Chiral partner structure of light nucleons in an extended parity doublet model

TL;DR

This paper investigates the chiral partner structure of four light nucleons using an extended parity doublet model, fitting parameters to experimental and lattice data, and explores implications for chiral symmetry restoration in dense matter.

Contribution

It introduces a novel extended parity doublet model with four chiral representations to analyze nucleon chiral partners and distinguishes solution groups using axial-charge matrix elements.

Findings

Identified five solution groups with different chiral partner assignments.

Found small and large chiral invariant mass scenarios for nucleon partners.

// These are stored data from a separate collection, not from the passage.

bare Ru(0001) versus methylated amorphous SiO2 (a model of SiOCH), with 2.8 Si-CH3 and 1.4 OH per nm², initial uptake of tricarbonyl(trimethylenemethane)ruthenium after the inhibitor C6H6 (100 Pa; a full layer wherever it stays), precursor at 10 Pa by transition-state theory on optB88-vdW//r2SCAN+rVV10 (no better than guessing on published processes) (remark: r2SCAN+rVV10 missed its lab check on sticking probabilities; first steps on ideal surfaces, not a film's selectivity; one patch of a glass that a learned potential made; the slab may have a lower form; this approach missed its lab check on selectivity; uptake on Ru(0001) is rough; uptake on SiOCH may be too low) => log10 of the uptake rate ratio of Ru(0001) to SiOCH at 150 °C -2.1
Simulation summary

La2Ir4CuGa3 (P-4m2, #115) by r2SCAN -> mean Bader basin volume V_Bader of La 20.4 Å^3, mean Bader basin volume V_Bader of Ir 23.1 Å^3, mean Bader basin volume V_Bader of Cu 13.4 Å^3, mean Bader basin volume V_Bader of Ga 13.2 Å^3
Ti3PdPtIn3 (P-6) by r2SCAN -> mean Bader basin volume V_Bader of Ti 11.3 Å^3, mean Bader basin volume V_Bader of Pd 21.3 Å^3, mean Bader basin volume V_Bader of Pt 23.2 Å^3, mean Bader basin volume V_Bader of In 22.2 Å^3
Ba4CoI2O12 (R-3m, #166) by r2SCAN -> mean Bader basin volume V_Bader of Ba 21.7 Å^3, mean Bader basin volume V_Bader of Co 9.3 Å^3, mean Bader basin volume V_Bader of I 8.4 Å^3, mean Bader basin volume V_Bader of O 13.0 Å^3
CrTiTe4 (C2/m, #12) by r²SCAN+rVV10 -> mean Bader basin volume V_Bader of Cr 11.9 Å^3, mean Bader basin volume V_Bader of Ti 10.8 Å^3, mean Bader basin volume V_Bader of Te 34.5 Å^3
BiPuO4 (I41/amd, #141) by r²SCAN+U -> mean Bader basin volume V_Bader of Bi 15.4 Å^3, mean Bader basin volume V_Bader of Pu 14.9 Å^3, mean Bader basin volume V_Bader of O 12.4 Å^3
Rb2AgFeCl6 (Fm-3m, #225) by r²SCAN+U+rVV10 -> mean Bader basin volume V_Bader of Rb 27.8 Å^3, mean Bader basin volume V_Bader of Ag 17.5 Å^3, mean Bader basin volume V_Bader of Fe 9.2 Å^3, mean Bader basin volume V_Bader of Cl 28.9 Å^3
CeHBrCl (P63mc, #186) by r²SCAN+rVV10 -> mean Bader basin volume V_Bader of Ce 19.0 Å^3, mean Bader basin volume V_Bader of H 8.0 Å^3, mean Bader basin volume V_Bader of Br 35.1 Å^3, mean Bader basin volume V_Bader of Cl 30.5 Å^3
La4GeTeSe2 (P2/m) by r²SCAN+rVV10 -> mean Bader basin volume V_Bader of La 24.0 Å^3, mean Bader basin volume V_Bader of Ge 37.0 Å^3, mean Bader basin volume V_Bader of Te 40.6 Å^3, mean Bader basin volume V_Bader of Se 34.4 Å^3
Calculated properties

LiBaYTe3 (Cmcm)
functional: r²SCAN
K_0: 35 GPa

DFT results

crystal & theory & remark & result \\
\hline
a-Ge32S38Te30 & r²SCAN with HSE06's shift & a learned potential made the glass; this method failed a lab check: Tauc gap, between like materials & calculated optical gap E_opt from Tauc extrapolation 0.886 eV \\
amorphous Pb50Zr50 oxide & r²SCAN with HSE06's shift & a learned potential made the glass & calculated optical gap E_opt from Tauc extrapolation 3.04 eV; refractive index (633 nm) 2.266 \\
amorphous Si51B49 oxynitride with 46% N & r²SCAN with HSE06's shift & a learned potential made the glass & calculated optical gap E_opt from Tauc extrapolation 4.93 eV; refractive index (633 nm) 1.673 \\
amorphous Si48B27Ca25 oxide & r²SCAN with HSE06's shift & a learned potential made the glass & calculated optical gap E_opt from Tauc extrapolation 6.80 eV; refractive index (633 nm) 1.549 \\
a-P15S7Sb55Te23 & r²SCAN with HSE06's shift & a learned potential made the glass; this method failed a lab check: Tauc gap, between like materials & calculated optical gap E_opt from Tauc extrapolation 0.315 eV \\
a-La0.5Zr0.31Hf0.19OxNy (N/(N+O) = 0.12) & r²SCAN with HSE06's shift & a learned potential made the glass & calculated optical gap E_opt from Tauc extrapolation 3.83 eV; refractive index (633 nm) 2.186 \\
a-TiO2-Bi2O3-TeO2 (23 mol% TeO2 and 9.3 mol% Bi2O3, balance TiO2) & r²SCAN with HSE06's shift & a learned potential made the glass & calculated optical gap E_opt from Tauc extrapolation 3.59 eV; refractive index (633 nm) 2.338 \\
amorphous WO3/In2O3-doped SnO2 (19 mol% WO3 and 5.8 mol% In2O3) & r²SCAN with HSE06's shift & a learned potential made the glass & calculated optical gap E_opt from Tauc extrapolation 3.15 eV; refractive index (633 nm) 2.054 \\
a-Sb35Se50Sn15 & r²SCAN with HSE06's shift & a learned potential made the glass; this method failed a lab check: Tauc gap, between like materials & calculated optical gap E_opt from Tauc extrapolation 0.803 eV \\
amorphous Ge23In10Te67 & r²SCAN with HSE06's shift & a learned potential made the glass; this method failed a lab check: Tauc gap, between like materials & calculated optical gap E_opt from Tauc extrapolation 0.546 eV \\
a-La2O3-TiO2-Nb2O5 (39.7 mol% La2O3 and 19 mol% Nb2O5, balance TiO2) & r²SCAN with HSE06's shift & a learned potential made the glass & calculated optical gap E_opt from Tauc extrapolation 4.46 eV; refractive index (633 nm) 2.133 \\
amorphous Si50La35Zr15 oxynitride with 8% N & r²SCAN with HSE06's shift & a learned potential made the glass & calculated optical gap E_opt from Tauc extrapolation 4.86 eV; refractive index (633 nm) 1.878 \\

According to MACE-MPA-0 (machine-learned potential), Heusler MnCo2Si ((110) plane strained biaxially by +4.5%) has a lowest optical phonon frequency at Γ (imaginary shown as negative) of 156.6 cm-1.
At the r2SCAN level, yttrium nickel telluride (Y2Ni2Te) (P-6m2, no. 187) ((0001) in-plane biaxial strain of +2%, no out-of-plane cell relaxation) shows a lowest optical phonon frequency at Γ (imaginary shown as negative) of 75.80 cm-1.
According to PET-OMat-S (machine-learned potential), GaAlNAs (P-4m2, no. 115) has a lowest optical phonon frequency at Γ (imaginary shown as negative) of 64.03 cm-1.
Experimentally, unstrained SiC (hexagonal (listed as wurtzite), P63mc) has a thermal conductivity of 4.9 W/(cm K). According to PBEsol, SiC (Imm2) (-1.6% biaxial strain in the (100) plane) has a lowest optical phonon frequency at Γ (imaginary shown as negative) of 232.1 cm-1, a lattice thermal conductivity at 300 K, averaged over x, y and z of 224.4 W/m·K and an average lattice thermal conductivity of the isotopically pure crystal at 300 K of 243.0 W/m·K.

Simulation summary

compound & space group & system & functional & average DOS within approximately ±0.4 eV of the Fermi level [states/eV per atom] \\
\hline
NbWIrO9 & P3 & neutral H interstitial, 36-atom cell & DFT-PBEsol & 0.321 \\
orthorhombic MoTi & Pmmn & neutral Mo vacancy (8-fold site), 32-atom supercell & DFT-HSE06 & 0.701 \\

perovskite KCoF$_{3}$ by PBEsol+U (remark: of the electrons alone, at long wavelengths, on the crystal relaxed again in that) → refractive index 1.59, birefringence 0.00217 [expt.: refractive index 1.475 (at 589 nm)]
m-LaNbO$_{4}$ by PBE (remark: of the electrons alone, at long wavelengths) → refractive index 2.15, birefringence 0.0546 [expt.: refractive index 2.105 (at 589 nm, middle principal value)]
cubic MgO (Fm$\bar{3}$m) by revPBE (remark: of the electrons alone, at long wavelengths) → refractive index 1.80, birefringence 0.000 [expt.: refractive index 1.74 (periclase, visible light)]
rutile MgF2 (P42/mnm) by HSE06+D3 (remark: of the electrons alone, at long wavelengths) → refractive index 1.39, birefringence 0.0121 [expt.: refractive index 1.37 (infrared range), size of the birefringence 0.012 (single crystal, at 589.3 nm)]
orthorhombic InI (Cmcm) by PBE0 (remark: of the electrons alone, at long wavelengths) → refractive index 2.72, birefringence 0.147
cubic perovskite BaZrO$_{3}$ by HSEsol (remark: of the electrons alone, at long wavelengths) → refractive index 2.07, birefringence 0.000
CsCl-type CsI, structure from r2SCAN with the rVV10 vdW correction by r2SCAN+rVV10 with independent particles and r2SCAN+rVV10's gap, at 589 nm → refractive index 1.92, birefringence 0.000 [expt.: refractive index 1.8 (at 589 nm)]
Ba3NiTa2O9 (P-3m1), on the r2SCAN+D4 structure by HSE06 (remark: on the structure from r²SCAN+D4, of the electrons alone, at long wavelengths) → refractive index 2.09, birefringence 0.0141
cubic PbF$_{2}$ (Fm$\bar{3}$m) by RPBE (remark: of the electrons alone, at long wavelengths) → refractive index 1.79, birefringence 0.000 [expt.: refractive index 1.73 (cubic, at 2000 nm)]
cubic FeS$_{2}$ by HSE06+D3 (remark: of the electrons alone, at long wavelengths) → refractive index 3.15, birefringence 0.000 [expt.: refractive index 2.6 (at 550 nm)]
scheelite-type EuWO$_{4}$ by LDA (remark: of the electrons alone, at long wavelengths) → refractive index 4.16, birefringence 0.678
monoclinic Al$_{2}$Mo$_{3}$O$_{12}$, structure from r2SCAN with the rVV10 vdW correction by r2SCAN (remark: of the electrons alone, at long wavelengths) → refractive index 1.78, birefringence 0.0213
CoBr2 (P-3m1) by PBEsol+U (remark: of the electrons alone, at long wavelengths, on the crystal relaxed again in that, with a U of 3.32 eV on Co) → refractive index 2.12, birefringence 0.346
fluorite CdF$_{2}$ by PBE (remark: of the electrons alone, at long wavelengths) → refractive index 1.69, birefringence 0.000 [expt.: refractive index 1.56 (at 589 nm, 298 K)]
chalcopyrite CuInTe$_{2}$, structure from r2SCAN with the rVV10 vdW correction by r2SCAN+rVV10 with independent particles and r2SCAN+rVV10's gap (remark: at long wavelengths) → refractive index 3.49, birefringence 0.105 [expt.: refractive index 3.05 (300 K, long-wavelength limit)]
MgGa2S4 (C2/c) by PBE+D3 (remark: of the electrons alone, at long wavelengths) → refractive index 2.41, birefringence 0.0635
Cs2Zr(IO3)6 (R-3)
functional: DFT-r2SCAN
298 K rms displacement ⟨u_c²⟩^(1/2) of cesium atoms: 0.120 Å
root mean square atomic displacement (Cs, ⊥ c, 298 K): 0.137 Å
298 K rms displacement ⟨u_c²⟩^(1/2) of zirconium atoms: 0.098 Å
root mean square atomic displacement (Zr, ⊥ c, 298 K): 0.097 Å
298 K rms displacement ⟨u_c²⟩^(1/2) of iodine atoms: 0.108 Å
root mean square atomic displacement (I, ⊥ c, 298 K): 0.104 Å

DFT results

1. tetragonal Rb2RuCl4Br2 (space group I4/mmm, #139), (100) facet, 3.6-Å-thick slab: HSE06 valence band maximum below the vacuum level 7.0 eV
2. monoclinic HfSnPtSe6 (space group Cm, #8), two-dimensional crystal, layer number N = 1: PBEsol valence band maximum below the vacuum level 5.6 eV
3. rhombohedral Ga3B2NP4 (space group R3m, #160), (11-20) facet, 3.4-Å-thick slab: WC valence band maximum below the vacuum level 5.6 eV
4. trigonal InAl2PSb2 (space group P3m1, #156), (11-20) facet, 6.4-Å-thick slab: HISS (remark: doubtful: this k-mesh is coarse for a metal) valence band maximum below the vacuum level 5.6 eV
5. monoclinic CoCrS2Br2 (space group P21/m, #11), two-dimensional crystal, layer number N = 1: rev-vdW-DF2 valence band maximum below the vacuum level 5.9 eV
6. tetragonal CdSe (space group P42/mnm, #136), (001) facet, 6.5-Å-thick slab: N12 valence band maximum below the vacuum level 5.3 eV [expt.: CdSe (P63mc): ionisation energy = 6.65 eV]
7. tetragonal La2Ta2O5Se2 (space group I4/mmm, #139), (101) facet, 8.0-Å-thick slab: r2SCAN valence band maximum below the vacuum level 5.0 eV
8. RhPoBr, neutral polonium monovacancy (V_Po) in a sheet, simulation box of 36 atoms: LDA (remark: doubtful) valence band maximum below the vacuum level 5.0 eV
9. rhombohedral CsLaTe2 (space group R-3m, #166), (11-20) facet, 11.7-Å-thick slab: PBEsol valence band maximum below the vacuum level 4.1 eV
10. rhombohedral ordered In0.25Al0.75As0.75Sb0.25 (space group R3m, #160), (11-20) facet, 8.4-Å-thick slab: SCAN+rVV10 valence band maximum below the vacuum level 5.3 eV
11. perovskite SrHfS3, (100) facet, 7.0-Å-thick slab: r²SCAN+D3(BJ)+SOC valence band maximum below the vacuum level 6.3 eV
12. monoclinic LiPoO2Br (space group P21/m, #11), (001) facet, 21.5-Å-thick slab: SG4 valence band maximum below the vacuum level 5.7 eV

| Crystal | Symmetry | System | Functional | Remark | Result | measured |
|---|---|---|---|---|---|---|
| hexagonal ZrWSe2Te2 | P-6m2 | - | rVV10 | without LO-TO splitting | highest phonon wavenumber at q = 0 (without LO–TO splitting) 271 cm^-1 | - |
| tetragonal VCo3Zn2 | P4/mmm | - | SOGGA | - | volume per atom 11.2 Å³/atom | - |
| rhombohedral MgScCoNi3 | R3m | - | LDA | doubtful: it includes the strain energy of another functional's geometry | heat of formation -0.36 eV atom⁻¹ | - |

Discussed mass changes during chiral symmetry restoration in high-density environments.

Abstract

We study chiral partner structure of four light nucleons, $N(939)$, $N(1440)$, $N(1535)$ and $N(1650)$ using an effective chiral model based on the parity doublet structure. In our model we introduce four chiral representations, $({\bf 1},{\bf 2})$, $({\bf 2},{\bf 1})$, $({\bf 2},{\bf 3})$ and $({\bf 3},{\bf 2})$ under ${\rm SU}(2)_{\rm L} \otimes {\rm SU}(2)_{\rm R}$ symmetry. We determine the model parameters by fitting them to available experimental values of masses, widths and the axial charge of $N(939)$ together with the axial charges of $N(1535)$ and $N(1650)$ by lattice analyses. We find five groups of solutions: In a group the chiral partner to $N(939)$ is $N(1440)$ having small chiral invariant mass. In another group, the chiral partner is a mixture of $N(1535)$ and $N(1650)$ having a large chiral invariant mass. We claim that off-diagonal elements of axial-charge matrix can be used for distinguishing these groups. We also discuss changes of masses associated with chiral symmetry restoration, which could emerge in high density matter.